Hello, I’m trying to replace an ancient grafana setup (backed by influxdb) with modern grafana (12.3) as a proof-of-concept. I’ve got grafana configured and able to query influxdb, and now I’m trying to build things to replace what exists now.
We have a lot of ephemeral nodes that create a dashboard (with alerts) for themselves when they are created, then remove the dashboard (and alerts) when they are shut down. This works well enough, but now that grafana alerting has decoupled alerts from dashboards, I’d like to use the multi-dimensional alerting to not have to do this. Instead of having 20 webservers coming online and each one creating a dashboard for itself that monitors webserver things, I’ll just have alerts that monitor all of the webservers and notifies if something is wrong with any, many, or all of them.
So far, so good. Where I’m getting hung up at is on teardown. When scaling down, I am missing how to tell grafana to not alert when a node goes missing. I can just turn off “No Data” alerts, but those are useful in the event that a server goes unresponsive due to OOM or IO issue or something similar.

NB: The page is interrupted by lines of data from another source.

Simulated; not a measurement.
{"formula": "SrCa3Pt", "space_group": "C2", "property": "orbital make-up of the electronic states", "method": {"name": "r²SCAN, with Löwdin's projections of the states", "program": "our DFT code", "known_error": "In our tests on 61 crystals, our DFT code and VASP agreed within 0.05 eV on a centre and 1 point on a share nine times in ten, but another choice of orbitals often changes a share by 10 to 60% of itself, and typically moves a centre by 0.1 eV, or by 0.3 for an early metal's d and 0.7 for a metal's p."}, "notes": ["Our DFT code projects the states on free atoms' orbitals, made orthogonal by Löwdin's method, and our own script averages over energy, so counts and shares are approximate.", "A shell's centre is the mean energy of the middle 80% of its filled states, over all its element's atoms, and its marks are the means around their 10% and 90% points. Its count includes its share of the bonds, so a formally empty shell has one too.", "Energies are from the Fermi level, and states are counted down to −12 eV. A shell may have gaps between its marks, so its centre is a mean and needn't be a level. Weight in a distant band can pull a mark far out, and the centre too.", "Densities of states are of both spins, and are converged to about 5%, except beside narrow peaks and in dips. Those at the Fermi level are averaged over about 0.1 eV, so beside a steep edge they take in its tail.", "The rest of the states lies in shells that aren't named, such as most elements' outer s, or in no orbital, as between the atoms. Most metals' empty p shells aren't projected on, so their neighbours' counts and shares take in part of that weight.", "The empty d shells of Sr and Ca are projected on for the shares, and not for the counts.", "The d shells of Sr and Ca are wide enough to take in part of the neighbours' states, so their weight at the Fermi level can be too high.", "These states are calculated without spin–orbit coupling, which would split Pt 5d."], "structure": {"cell": {"a": 8.437, "b": 13.146, "c": 7.801, "beta": 122.36}, "sites": [["Sr", "4c", 0.0717, 0, 0.2969], ["Ca", "4c", 0.0674, 0.4433, 0.7934], ["Ca", "4c", 0.2206, 0.6989, 0.3091], ["Ca", "4c", 0.2241, 0.745, 0.8121], ["Pt", "2a", 0, 0.8398, 0], ["Pt", "2b", 0, 0.5984, 0.5]], "relaxed_in": "r²SCAN", "starting_structure": "a calculated one from the Alexandria database"}, "values": {"filled_shells": {"Pt 5d": {"electrons_per_atom": 9.6, "centre_eV": -3.24, "lower_mark_eV": -3.4, "upper_mark_eV": -3.1}}, "states_at_the_fermi_level_per_eV_per_atom": 0.56, "mean_states_per_eV_per_atom_in_ranges_from_the_fermi_level": {"−1.5 to 0 eV": 0.54, "−0.3 to 0 eV": 0.6, "0 to 0.3 eV": 0.8, "0 to 1.5 eV": 1.09}, "shares_at_the_fermi_level_percent": {"Ca 3d": 41, "Sr 4d": 21, "Pt 5d": 2, "the rest": 35}, "states_at_the_fermi_level_per_eV_per_atom_of_its_element": {"Sr 4d": 0.59, "Ca 3d": 0.38, "Pt 5d": 0.064}}, "ground_state": {"method": "r²SCAN", "program": "our DFT code", "energy_above_hull_meV_per_atom": 41, "magnetic_order": "none"}, "notes_on_the_results": {"notes": ["Within 1.5 eV of the Fermi level the density of states, per eV and atom and averaged over about 0.1 eV, is highest (1.52) at +0.75 eV. Within 1.5 eV of the Fermi level it is lowest (0.31) at the lower end of that range.", "The remaining notes are on the crystal's structure and ground state.", "Another structure of this formula, one from OQMD in space group Cmmm, lies 8 meV per atom below the crystal."]}, "run_times": {"this_property": ["Our DFT code, r²SCAN single point with density of states, 2 runs (10 atoms, 6×6×6 k-mesh, 1,210-point k-mesh for the density of states): 2.9 to 3.8 min each on 16 vCPUs (Intel Xeon).", "Of these, the runs added for the analysis of the shells (methods run: r²SCAN) used 46 vCPU-minutes.", "Of these, the runs added for the analysis of the Fermi level (methods run: r²SCAN) used 61 vCPU-minutes.", "A calculation may also rest on runs that weren't added for it."]}}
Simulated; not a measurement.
{"formula": "SrRhCu3", "space_group": "Cmcm", "property": "plasma frequency and Fermi velocity", "method": {"name": "r²SCAN", "program": "The DFT code and BoltzTraP2 26.3.1", "known_error": "In our tests on 28 metals, its plasma frequencies missed the measured ones by 13% in the median and were mostly too high, most of all in the magnets Fe and FeSn, at 1.7 and 2.6 times the measured."}, "notes": ["BoltzTraP2 interpolated the bands from 1866 irreducible k-points. The sums over the Fermi surface are at 300 K, without spin–orbit coupling. The plasma frequency is Drude's, unscreened. All electrons are taken to have one mean free path λ, which isn't calculated. Correlations that make electrons heavier are left out.", "These are the figures of the magnetic order that is given, and can change much with that order."], "caution": "The crystal's structure or ground state is in some doubt; see the notes after the results.", "structure": {"cell": {"a": 5.665, "b": 11.975, "c": 5.02}, "sites": [["Sr", "4c", 0, 0.3977, 0.25], ["Rh", "4a", 0, 0, 0], ["Cu", "4c", 0, 0.8089, 0.25], ["Cu", "8g", 0.2147, 0.1583, 0.25]], "relaxed_in": "r²SCAN", "starting_structure": "a calculated one from the Alexandria database"}, "values": {"plasma_frequency_eV": 3.53, "rms_fermi_velocity_1e5_m_per_s": 4.3, "resistivity_times_mean_free_path_1e-16_ohm_m2": 18.5, "lowest_plasma_frequency_eV": 2.89, "highest_plasma_frequency_eV": 4.39, "resistivity_times_mean_free_path_along_best_axis_1e-16_ohm_m2": 12.1, "resistivity_times_mean_free_path_along_worst_axis_1e-16_ohm_m2": 26.5}, "ground_state": {"method": "r²SCAN", "program": "dft", "energy_above_hull_meV_per_atom": 138, "magnetic_order": "antiferromagnetic"}, "notes_on_the_results": {"notes": ["The plasma frequency is 4.39 eV along c, 3.13 along b and 2.89 along a, with a root mean square of 3.53. On their own k-mesh, these sums have 0.44 states per eV and atom at the Fermi level.", "The resistivity times λ is 12.1 × 10⁻¹⁶ Ω m² along c, 23.8 along b and 26.5 along a, with a harmonic mean of 18.5.", "The remaining notes are on the crystal's structure and ground state.", "DFT often gives a metal weak moments that the real one lacks, so this one's may not be real.", "The ground state leaves out spin–orbit coupling, which is strong on Rh, and can change or remove the moments, and with them the order and any gap."]}, "run_times": {"this_property": ["r²SCAN single point with band energies, 24 runs (20 atoms, 252 k-points, spin-polarised): from 39 s (bands at 48 k-points) to 3.4 min (bands at 233 k-points) on 16 vCPUs (Intel Xeon), summing to 52 min.", "BoltzTraP2, band interpolation and Boltzmann transport, 5 runs (20 atoms, 20 bands): from 5 s (294 irreducible k-points) to 22 s (1,866 irreducible k-points) on 4 vCPUs (AMD EPYC), summing to 46 s.", "Together these used 14 vCPU-hours."]}}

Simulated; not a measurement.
{"formula": "RbYI4", "space_group": "C2/c", "property": "orbital make-up of the electronic states", "method": {"name": "r²SCAN+rVV10, with Löwdin's projections of the states", "program": "our DFT code", "known_error": "In our tests on 61 crystals, our DFT code and VASP agreed within 0.05 eV on a centre and 1 point on a share nine times in ten, but another choice of orbitals often changes a share by 10 to 60% of itself, and typically moves a centre by 0.1 eV, or by 0.3 for an early metal's d and 0.7 for a metal's p."}, "notes": ["Our DFT code projects the states on free atoms' orbitals, made orthogonal by Löwdin's method, and our own script averages over energy, so counts and shares are approximate.", "A shell's centre is the mean energy of the middle 80% of its filled states, over all its element's atoms, and its marks are the means around their 10% and 90% points. Its count includes its share of the bonds, so a formally empty shell has one too.", "Energies are from the valence-band top, and states are counted down to −17 eV. A shell may have gaps between its marks, so its centre is a mean and needn't be a level. Weight in a distant band can pull a mark far out, and the centre too.", "The shares of the highest filled and the lowest empty state are means over any states that are degenerate with them. Those within 0.3 eV can differ, since a flatter band nearby can outweigh that state.", "The rest of the states lies in shells that aren't named, such as most elements' outer s, or in no orbital, as between the atoms. Most metals' empty p shells aren't projected on, so their neighbours' counts and shares take in part of that weight.", "The d shell of Y is wide enough to take in part of the neighbours' states, so its weight in the filled states can be too high.", "These states are calculated without spin–orbit coupling, which would split I 5p and Rb 4p.", "The remaining notes are on the crystal's structure and ground state.", "The gap of a halide in r²SCAN+rVV10 is typically 25 to 35% too narrow, by our tests.", "With spin–orbit coupling a gap in r²SCAN+rVV10 is usually too narrow, so it needn't be nearer the real one than the gap without."], "structure": {"cell": {"a": 11.328, "b": 16.522, "c": 7.68, "beta": 112.72}, "sites": [["Rb", "4e", 0, 0.2605, 0.25], ["Y", "4e", 0, 0.9288, 0.25], ["I", "8f", 0.1612, 0.0644, 0.1744], ["I", "8f", 0.181, 0.1937, 0.7207]], "relaxed_in": "r²SCAN+rVV10", "starting_structure": "a calculated one from the Alexandria database"}, "values": {"filled_shells": {"Rb 4p": {"electrons_per_atom": 6.0, "centre_eV": -9.92, "lower_mark_eV": -10.1, "upper_mark_eV": -9.8}, "Y 4d": {"electrons_per_atom": 1.8, "centre_eV": null, "lower_mark_eV": null, "upper_mark_eV": -0.8}, "I 5p": {"electrons_per_atom": 5.4, "centre_eV": -1.19, "lower_mark_eV": -2.3, "upper_mark_eV": -0.3}}, "shares_within_0.3_eV_of_the_valence_band_top_percent": {"I 5p": 98, "Y 4d": 1, "the rest": 1}, "shares_within_0.3_eV_of_the_conduction_band_bottom_percent": {"Y 4d": 81, "I 5p": 12, "the rest": 7}, "shares_of_the_highest_filled_state_percent": {"I 5p": 99, "Y 4d": 1, "the rest": 1}, "shares_of_the_lowest_empty_state_percent": {"Y 4d": 80, "I 5p": 10, "the rest": 10}}, "ground_state": {"method": "r²SCAN+rVV10", "program": "our DFT code", "energy_above_hull_meV_per_atom": 61, "magnetic_order": "none"}, "notes_on_the_results": {"notes": ["Part of Y 4d lies far down, among the s bands, which pull its lower mark down to −9.6 eV, and can pull its centre too, which comes out at −2.27 eV, so neither is given as a value.", "The highest energy at which Rb 4p holds most of the states is −9.79 eV, and the next band begins 7.00 eV above that."]}, "run_times": {"this_property": ["Our DFT code, r²SCAN+rVV10 single point with density of states (12 atoms, 36 k-points, 392-point k-mesh for the density of states): 32 s on 16 vCPUs (AMD EPYC)."]}}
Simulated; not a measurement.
{"formula": "BaDy2CoO5", "space_group": "Immm", "property": "band gap", "method": {"name": "HSE06, without phonons or spin–orbit coupling", "program": "our DFT code", "known_error": "In our tests on 44 magnetic insulators of 3d metals, HSE06 missed the measured gap, mostly an edge of absorption, by 0.7 eV on average, and was usually too wide."}, "notes": ["Whether the gap is direct is judged in the zone of the magnetic cell, which is twice as large as the crystal's primitive cell and folds its bands.", "Real 4f levels can lie within the gap, and absorb light below it.", "Excitations within a partly filled d shell can absorb light far below this gap.", "The remaining notes are on the crystal's structure and ground state.", "A real form can lie above another if it is made at high pressure or temperature. DFT can also misrank two forms, as r²SCAN puts rutile above anatase, and hcp Co above bcc.", "Dy is calculated as trivalent, with its 4f electrons held in the core, so their moment and levels are left out. Its PAW file is pslibrary's, regenerated with an added f projector that was set by agreement with VASP.", "r²SCAN+U can choose the wrong magnetic order, or give one to a crystal that really has none."], "caution": "The crystal's structure or ground state is in some doubt; see the notes after the results.", "values": {"band_gap_eV": 3.18, "gap_type": "direct", "least_direct_gap_eV": 3.18, "sizes_of_the_largest_moments_within_atomic_spheres_μB": {"Co": 2.47}}, "structure": {"cell": {"a": 3.747, "b": 5.772, "c": 11.476}, "sites": [["Ba", "2a", 0, 0, 0], ["Dy", "4j", 0.5, 0, 0.2965], ["Co", "2c", 0.5, 0.5, 0], ["O", "2d", 0.5, 0, 0.5], ["O", "8l", 0, 0.241, 0.3491]], "relaxed_in": "r²SCAN+U (U = 2.3 eV on Co)", "starting_structure": "a measured one from the Crystallography Open Database"}, "ground_state": {"method": "r²SCAN+U", "program": "our DFT code", "energy_above_hull_meV_per_atom": 12, "band_gap_eV": 2.38, "magnetic_order_without_4f_moments": "antiferromagnetic"}, "notes_on_the_results": {"notes": ["The remaining notes are on the crystal's structure and ground state.", "The crystal lies 12 meV per atom above another structure of this formula, one from the Materials Project in space group Pnma."]}, "run_times": {"this_property": ["Our DFT code, HSE06 single point with band energies (18 atoms, 30 k-points, bands at 4 k-points, spin-polarised): 4.5 min on 16 vCPUs (AMD EPYC)."]}}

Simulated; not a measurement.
{"formula": "LaAgW2O8", "space_group": "C2/m", "property": "electric field gradients and quadrupole couplings", "method": {"name": "r²SCAN", "program": "dft", "known_error": "In our tests on 74 crystals, 83 quadrupole couplings of various elements lay typically 10% from the measured ones, and within 25% four times in five, though small ones can be far off."}, "notes": ["The gradients are for atoms at rest. Vzz is the tensor's principal value of largest size. A coupling is the size of eQVzz/h, for the isotope's tabulated quadrupole moment Q (Stone, IAEA, INDC(NDS)-0833, 2021). A site's number counts its element's sites in the structure's order.", "Spin–orbit coupling is left out, which can move the gradients at and beside W. In our tests it moved some heavy elements' by next to nothing, and Bi's in Bi₂Se₃ by over half.", "We haven't compared a gradient at W1 and W2 with measurement, so the known error doesn't cover it.", "The remaining notes are on the crystal's structure and ground state.", "r²SCAN puts Cu's and Ag's filled d levels too high, so such a compound's gap is typically 0.8 to 1.5 eV too narrow, and can close."], "caution": "Some of these results are doubtful; see the notes after them.", "structure": {"cell": {"a": 10.297, "b": 11.145, "c": 7.402, "beta": 128.67}, "sites": [["Ag", "4i", 0.197, 0, 0.5143], ["La", "4g", 0, 0.1983, 0], ["W", "4h", 0, 0.3389, 0.5], ["W", "4i", 0.2892, 0, 0.0262], ["O", "4i", 0.0609, 0, 0.8595], ["O", "4i", 0.4817, 0, 0.6635], ["O", "8j", 0.0516, 0.2416, 0.3652], ["O", "8j", 0.1799, 0.3765, 0.095], ["O", "8j", 0.2204, 0.3799, 0.756]], "relaxed_in": "r²SCAN", "starting_structure": "a guess, made by putting other elements into another crystal's structure, and relaxing or resizing it with learned potentials"}, "values": {"sites": {"Ag": {"Vzz_1e21_V_per_m2": -8.2, "asymmetry": 0.22}, "La": {"Vzz_1e21_V_per_m2": -7.73, "asymmetry": 0.11, "Vzz_axis": "at 26° to its shortest bond (to O)", "isotope": "139La", "quadrupole_coupling_size_MHz": 38.5, "highest_NQR_line_MHz": 8.24}, "W1": {"Vzz_1e21_V_per_m2": -23.3, "asymmetry": 0.78}, "W2": {"Vzz_1e21_V_per_m2": 14.8, "asymmetry": 0.32}, "O1": {"Vzz_1e21_V_per_m2": 4.07, "asymmetry": 0.47, "isotope": "17O", "quadrupole_coupling_size_MHz": 2.52, "highest_NQR_line_MHz": 0.727}, "O2": {"Vzz_1e21_V_per_m2": -2.37, "asymmetry": 0.95, "isotope": "17O", "quadrupole_coupling_size_MHz": 1.47, "highest_NQR_line_MHz": 0.392}, "O3": {"Vzz_1e21_V_per_m2": -0.92, "asymmetry": 0.8, "isotope": "17O", "quadrupole_coupling_size_MHz": 0.569, "highest_NQR_line_MHz": 0.156}, "O4": {"Vzz_1e21_V_per_m2": 2.1, "asymmetry": 0.54, "isotope": "17O", "quadrupole_coupling_size_MHz": 1.3, "highest_NQR_line_MHz": 0.371}, "O5": {"Vzz_1e21_V_per_m2": -3.14, "asymmetry": 0.69, "isotope": "17O", "quadrupole_coupling_size_MHz": 1.94, "highest_NQR_line_MHz": 0.541}}}, "ground_state": {"method": "r²SCAN", "program": "dft", "energy_above_hull_meV_per_atom": 0, "magnetic_order": "none"}, "notes_on_the_results": {"notes": ["Where the asymmetry is near 1, Vzz's sign and axis say little."]}, "run_times": {"this_property": ["r²SCAN single point with electric field gradients (24 atoms, 5×5×5 k-mesh): 12 s on 16 vCPUs (AMD EPYC)."]}}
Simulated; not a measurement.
{"formula": "ZnGa11", "space_group": "P6/mmm", "property": "Bader charges", "method": {"name": "r²SCAN, with Bader's analysis of the density", "program": "our DFT code", "known_error": "In our tests on over 100 crystals, our DFT code's and VASP's mean charges of an element differed by 0.01 e in the median, and by about 0.3 e at most, in perchlorates, where our DFT code's match a calculation with all the electrons."}, "notes": ["Sites are numbered by element in the order of the structure's list, and are given only where an element's atoms differ by 0.05 e or more.", "A Bader charge is not an oxidation state: in a salt it's usually smaller, and in an alloy it also counts how the atoms share the space.", "Our own script averages the atoms' charges, and gives any maximum of the density on a bond between two like atoms of a non-metal or metalloid to those atoms.", "Electrons between the atoms, as in an electride, count as an atom's unless the density has a maximum there."], "values": {"mean_charges_e": {"Zn": 0.1, "Ga": -0.01}, "charges_of_unlike_sites_e": {"Ga1": -0.04, "Ga2": 0.03, "Ga3": -0.02}, "mean_basin_volumes_Å3": {"Zn": 16.8, "Ga": 18.0}}, "structure": {"cell": {"a": 9.425, "c": 2.786}, "sites": [["Zn", "1a", 0, 0, 0], ["Ga", "2c", "1/3", "2/3", 0], ["Ga", "3f", 0.5, 0, 0], ["Ga", "6m", 0.1674, 0.3348, 0.5]], "relaxed_in": "r²SCAN", "starting_structure": "a calculated one from the Alexandria database"}, "ground_state": {"method": "r²SCAN", "program": "our DFT code", "energy_above_hull_meV_per_atom": 162, "magnetic_order": "none"}, "run_times": {"this_property": ["Our DFT code, r²SCAN single point with Bader charges (12 atoms, 459 k-points): 30 s on 4 vCPUs (AMD EPYC)."]}}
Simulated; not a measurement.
{"formula": "La2NiIr3As4", "space_group": "P-4m2", "property": "a calculation that gave no result", "of": {"calculation": "a Mössbauer calculation", "settings": {"element": "Ir"}}, "method": {"name": "a Mössbauer calculation, for the crystal as relaxed in r²SCAN", "program": "dft"}, "notes": ["The remaining notes are on the crystal's structure and ground state.", "r²SCAN can give a metal moments that are too large, or that the real one lacks, and can choose the wrong order."], "caution": "The crystal's structure or ground state is in some doubt; see the notes after the results.", "structure": {"cell": {"a": 4.348, "c": 9.827}, "sites": [["La", "2g", 0, 0.5, 0.2508], ["Ni", "1a", 0, 0, 0], ["Ir", "1b", 0.5, 0.5, 0], ["Ir", "2g", 0, 0.5, 0.6157], ["As", "1c", 0.5, 0.5, 0.5], ["As", "1d", 0, 0, 0.5], ["As", "2g", 0, 0.5, 0.8683]], "relaxed_in": "r²SCAN", "starting_structure": "a calculated one from the Alexandria database"}, "ground_state": {"method": "r²SCAN", "program": "dft", "energy_above_hull_meV_per_atom": 26, "magnetic_order": "antiferromagnetic", "kind_of_order_is_decided_in_this_method": false}, "notes_on_the_results": {"notes": ["The electrons settled in another state when they were calculated again.", "The remaining notes are on the crystal's structure and ground state.", "The magnetic order is undecided, since the lowest states are too close to rank with confidence."]}, "run_times": {"this_calculation": ["r²SCAN single point with electric field gradients, 3 runs (20 atoms, spin-polarised, 800 eV cutoff): from 6.1 min (256 k-points) to 14 min (512 k-points) on 16 vCPUs (AMD EPYC), summing to 26 min."]}}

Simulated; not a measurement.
{"formula": "BaNi5", "space_group": "P6/mmm", "property": "electric field gradients and quadrupole couplings", "method": {"name": "r²SCAN", "program": "our DFT code", "known_error": "In our tests on 74 crystals, none a known magnet or with a U, 83 quadrupole couplings lay typically 10% from the measured ones, but small ones can be far off, and in four salts with nearly degenerate d orbitals Fe's Mössbauer splittings were mostly 1.6 to 3 times too large."}, "notes": ["The gradients are for atoms at rest. Vzz is the tensor's principal value of largest size. A coupling is the size of eQVzz/h, for the isotope's tabulated quadrupole moment Q (Stone, IAEA, INDC(NDS)-0833, 2021). A site's number counts its element's sites in the structure's order.", "The gradients are those of the magnetic state, whose order, uneven filling of the orbitals or slight distortion can give a site a gradient or an asymmetry that the structure's symmetry forbids. Where it makes a site's atoms differ, the largest is given. An NQR line leaves out the hyperfine field of that order, which would split it.", "The remaining notes are on the crystal's structure and ground state.", "r²SCAN can give a metal moments that are too large, or that the real one lacks, and can choose the wrong order."], "caution": "Some of these results are doubtful; see the notes after them.", "values": {"sites": {"Ba": {"Vzz_1e21_V_per_m2": 7.34, "asymmetry": 0.0, "Vzz_axis": "along c", "isotope": "137Ba", "quadrupole_coupling_size_MHz": 41.9, "highest_NQR_line_MHz": 20.9}, "Ni1": {"Vzz_1e21_V_per_m2": -1.04, "asymmetry": 0.0, "isotope": "61Ni", "quadrupole_coupling_size_MHz": 4.08, "highest_NQR_line_MHz": 2.04}, "Ni2": {"Vzz_1e21_V_per_m2": 2.58, "asymmetry": 0.44, "isotope": "61Ni", "quadrupole_coupling_size_MHz": 10.1, "highest_NQR_line_MHz": 5.21}}}, "structure": {"cell": {"a": 5.15, "c": 3.881}, "sites": [["Ba", "1a", 0, 0, 0], ["Ni", "2c", "1/3", "2/3", 0], ["Ni", "3g", 0.5, 0, 0.5]], "relaxed_in": "r²SCAN", "starting_structure": "a calculated one from the Alexandria database"}, "ground_state": {"method": "r²SCAN", "program": "our DFT code", "energy_above_hull_meV_per_atom": 132, "magnetic_order": "ferromagnetic"}, "notes_on_the_results": {"notes": ["The gradient at Ni1 and Ni2 is less sure than the known error says. In our repeats of gradients over 0.3 × 10²¹ V/m² that passed our other checks, our DFT code's and VASP's sizes differed by over a quarter at 17 of 48 sites of Ni and 12 of 44 of Ir, against 4% of all others.", "At Ni1 and Ni2, a coarser mesh of k-points may change the gradient by up to a quarter, or by 0.04 × 10²¹ V/m² where it is small."]}, "run_times": {"this_property": ["Our DFT code, r²SCAN single point with electric field gradients (6 atoms, 5,376 k-points, spin-polarised): 51 s on 16 vCPUs (Intel Xeon).", "Our DFT code, r²SCAN single point with electric field gradients (6 atoms, 2,352 k-points, spin-polarised): 2.1 min on 4 vCPUs (Intel Xeon).", "Together these used 22 vCPU-minutes."]}}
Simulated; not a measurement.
{"formula": "Ca3Te2", "space_group": "R-3m", "property": "one free layer's structure and bands, and the energy to peel it off the crystal", "method": {"name": "r²SCAN+rVV10", "program": "dft", "known_error": "In our tests its exfoliation energies lay within the wide scatter of measurements for three crystals and 35% under the one measurement for a fourth, and of gapless layers only graphene has been compared, whose work function it put 0.3 eV too low."}, "notes": ["The layer's values leave out spin–orbit coupling.", "The layer was relaxed with about 14 Å of vacuum between its images, keeping its symmetry, and wasn't tested for distortions or unstable vibrations. Its cell is converged to about 0.3% by its stress, with any steps made between relaxations in fixed cells.", "The space group and the ground state are the bulk crystal's, as are the sizes of the errors in the later notes, though their warnings about the method hold for the layer too."], "caution": "Some of these results are doubtful; see the notes after them.", "structure": {"free_layer": {"layer_group_in_its_standard_setting": "p-3m1", "cell": {"a": 4.334, "b": 4.334, "gamma": 120.0}, "columns": ["element", "x", "y", "height_Å"], "atoms": [["Ca", 0.3333, 0.6667, -3.776], ["Ca", 0.0, 0.0, 0.0], ["Ca", 0.6667, 0.3333, 3.776], ["Te", 0.6667, 0.3333, -1.894], ["Te", 0.3333, 0.6667, 1.894]], "relaxed_in": "r²SCAN+rVV10"}, "bulk_crystal": {"cell": {"a": 4.385, "c": 32.318}, "sites": [["Ca", "3a", 0, 0, 0], ["Ca", "6c", 0, 0, 0.2171], ["Te", "6c", 0, 0, 0.3913]], "relaxed_in": "r²SCAN+rVV10", "starting_structure": "a calculated one from the Alexandria database"}}, "values": {"exfoliation_energy_meV_per_Å2": 82.6, "exfoliation_energy_meV_per_atom": 275, "exfoliation_energy_from_a_better_stacking_meV_per_Å2": 84.7, "layer_band_gap_eV": 0.0, "layer_states_at_fermi_level_per_eV_per_atom": 0.68, "layer_work_function_eV": 3.72, "layer_magnetic_order": "none", "layer_thickness_between_outermost_nuclei_Å": 7.55, "layer_strain_when_freed_percent": -1.2, "layer_spacing_in_the_crystal_Å": 10.77, "shortest_contact_between_layers_Å": 4.13}, "ground_state": {"method": "r²SCAN+rVV10", "program": "dft", "energy_above_hull_meV_per_atom": 101, "magnetic_order": "none"}, "notes_on_the_results": {"notes": ["By an estimate from runs of rigid layers, the crystal would gain 2.1 meV/Å² by sliding its layers to another stacking.", "The shortest contact between the crystal's layers is Ca–Ca, which may be partly a chemical bond, unlike those in the van der Waals crystals of our tests."]}, "run_times": {"this_property": ["r²SCAN+rVV10 single point, 5 runs (5 atoms, 1,183 k-points): 4 to 13 s each on 16 vCPUs (AMD EPYC), summing to 38 s.", "r²SCAN+rVV10 single point, 2 runs (5 atoms, 169 k-points, cell with vacuum): 14 s each on 4 vCPUs (Intel Xeon).", "r²SCAN+rVV10 relaxation in a fixed cell, 3 runs (5 atoms, 169 k-points, cell with vacuum, 3 steps): 4 to 7 s each on 16 vCPUs, summing to 17 s.", "r²SCAN+rVV10 single point with band energies (5 atoms, 169 k-points, bands at 99 k-points, cell with vacuum): 6 s on 16 vCPUs (Intel Xeon).", "Together these used 18 vCPU-minutes."]}}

The best thing I can think of is to have the grouped alerts as I’ve described them ignoring No Data conditions, and then have each node just setup a single alert (like cpu) to catch No Data conditions, and remove it on shutdown. This feels kludgy to me, so I am creating this post to see if there’s a more elegant way to handle this or if I’m just missing something obvious or just overthinking it.
Thanks in advance for any help!